Beginning with the line that mentions "[GGA-PBE] hexagonal Pd2Ge", reproduce every line through the last line of the entries, exactly, and only those.
(SUPPLIED DATA begins)
Calculated properties

[LDA] Ga5P3As2 [R3m]: calculated band gap = 0.9 eV [measured: GaAs0.4P0.6 (alloy, F-43m): band gap 2.1 eV (300 K)]
[PBE+D3(BJ)] Bi2Te2S [R-3m], two-dimensional crystal, 3-layer slab: mean distance to the nearest neighbour = 3.006 Å, height between the outermost atoms = 26.62 Å, mean spacing of the layers = 9.793 Å
[LDA] Na4MgTe2Cl2 [I4/mmm], (100) surface, 8.8 Å film: electron affinity = 3.5 eV
[GGA-PBE] Ta4Co2N [Fd-3m], neutral Co vacancy, 28-atom cell, from the pure elements: formation energy = 1.5 eV
[MACE-MPA-0+D3(BJ) (machine-learned potential)] La2SeO6 [C2/c]: volume = 14 Å³ per atom
[GGA-PBE] ZnAgCeAs2 [P3m1]: lattice constant a = 4.324 Å, lattice constant c = 6.917 Å, density = 6.867 g/cm³, mean distance to the nearest neighbour = 2.705 Å, shortest distance between two atoms = 2.626 Å
[GGA-PBE] SnTi5N6 [C2/m], neutral Ti vacancy (V(Ti)) (site 3 of 3), 24-site supercell: mean outward shift of the defect site's first shell of neighbours = 0.136 Å, largest shift of a host atom = 0.179 Å
[MACE-MPA-0+D3(BJ) (machine-learned potential)] Al3GaAs3Sb [Cm], (010) surface plane, 4.1 Å slab: surface energy = 0.8 J/m²
[r²SCAN] Cu3Ca2SrO6 [P2/m], substitutional Cl on the O site (Cl(O)) (site 1 of 2), 1-in-12 replacement: density of states within about 0.4 eV of the Fermi level = 0.158 states/eV per atom
[WC] ZnBe3S2Se2 [R3m], (11-20) surface plane, 3.6 Å slab (remark: doubtful: it includes the strain energy of another functional's geometry): surface energy = 0.5 J/m²
[GGA-PBEsol] AlSc3N4 [C2/m], (010) surface plane, 7.8 Å slab: electron affinity = 2.9 eV
[GGA-PBEsol] AgCu3O2 [R-3m]: formation energy = -0.4 eV per atom
[GGA-PBEsol] cobalt tetraboride (CoB4) [Pnnm]: formation energy = -0.1 eV per atom
[GGA-PBEsol] Pd2GeSi [P2_1], (100) surface plane, 9.9 Å slab: density of states within about 0.2 eV of the Fermi level = 0.346 states/eV per atom
[LDA] CuSnS2 [P4mm], two-dimensional crystal, 1L (remark: doubtful): density of states within about 0.2 eV of the Fermi level = 0.276 states/eV per atom
[GGA-PBEsol] zinc metasilicate (ZnSiO3) [C2/m] (remark: doubtful): hole mass (harmonic mean over directions) = 2.210 m_e
[GGA-PBEsol] dimagnesium silicate (Mg2SiO4) [Fd-3m], neutral Si vacancy (V(Si)), 56-atom simulation cell, with respect to the elemental phases (remark: doubtful: it includes the strain energy of another functional's geometry): formation energy = 16.3 eV
[PBE0] Ga3InTe2Se2 [P3m1], substitutional Sn on the In site (Sn(In)), with 25% tin: calculated widest gap near the Fermi level = 0.353 eV, calculated gap between filled and empty levels = 0.000 eV
[r²SCAN] Ta3GeSi5, thin (001)-oriented layer, ~13 Å thick ({0001} of the parent hexagonal lattice), outermost Si replaced by Sn: density of states within about 0.2 eV of the Fermi level = 0.579 states/eV per atom
[GGA-PBE] Sn2Pb2Pd [P2/c], (100) surface plane, 6.0 Å slab: work function = 3.9 eV
[GGA-PBEsol] CuAl2S4, Sn substituting for Al (4-fold site) in a sheet, 1 in 8: lattice constant a = 3.557 Å, height between the outermost atoms = 9.519 Å, mean distance from the doped site to its 4 nearest neighbours = 2.591 Å, change in area per atom = 0.281 %
[GGA-PBE] PbK2PBr [Cmmm]: lattice constant a = 6.775 Å, lattice constant b = 10.28 Å, mean distance from Br to its 6 nearest neighbours = 3.260 Å
[GGA-PBEsol] MoWC [P3m1], (11-20) surface plane, 7.6 Å slab: mean distance to the nearest neighbour = 2.059 Å, distance between the film's outermost nuclei = 6.216 Å, shortest distance between two atoms = 2.021 Å
[GGA-PBEsol] CrZnTe2 [R-3m], (11-20) surface, 5.9 Å film (remark: not the ground state): surface energy = 0.6 J/m²
[GGA-PBEsol] Ca2Mg2HfScGe4 [Amm2]: density of states within about 0.4 eV of the Fermi level = 0.368 states/eV per atom, energy of mixing from CaMgHfGe2 and CaMgScGe2 in the Cmmm structure = -4.669 meV/atom
[GGA-PBE] TiCoSi [Pnma], (001) surface, 10.3 Å film: density of states within about 0.2 eV of the Fermi level = 1.084 states/eV per atom
[r²SCAN] copper monoxide (CuO) [P4_2/mmc], (101) surface plane, 10.1 Å slab: work function = 5.5 eV [measured: CuO (C2/c): work function 5.34 eV (photoemission)]
[GGA-PBEsol] Sn2GeBi3Sb3Se12, two-dimensional crystal: density of states within about 0.4 eV of the Fermi level = 0.163 states/eV per atom
[MACE-MPA-0 (machine-learned potential)] In3P2Sb [P3m1], neutral Sb vacancy (V(Sb)), 24-atom simulation cell, with respect to the elemental phases: formation energy = 1.1 eV
[GGA-PBE] hexagonal Pd2Ge [P-62m]: density of states within about 0.2 eV of the Fermi level = 0.217 states/eV per atom
[LDA] TiGe2O6 [C2], (001) surface, 5.8 Å film: calculated smallest direct gap = 2.282 eV
[HSE06@PBE] ZnWO4 [C2/c], sheet, 1 layer: calculated band gap = 5.5 eV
(SUPPLIED DATA ends)
## RESULT BELOW:
[GGA-PBE] hexagonal Pd2Ge [P-62m]: density of states within about 0.2 eV of the Fermi level = 0.217 states/eV per atom
[LDA] TiGe2O6 [C2], (001) surface, 5.8 Å film: calculated smallest direct gap = 2.282 eV
[HSE06@PBE] ZnWO4 [C2/c], sheet, 1 layer: calculated band gap = 5.5 eV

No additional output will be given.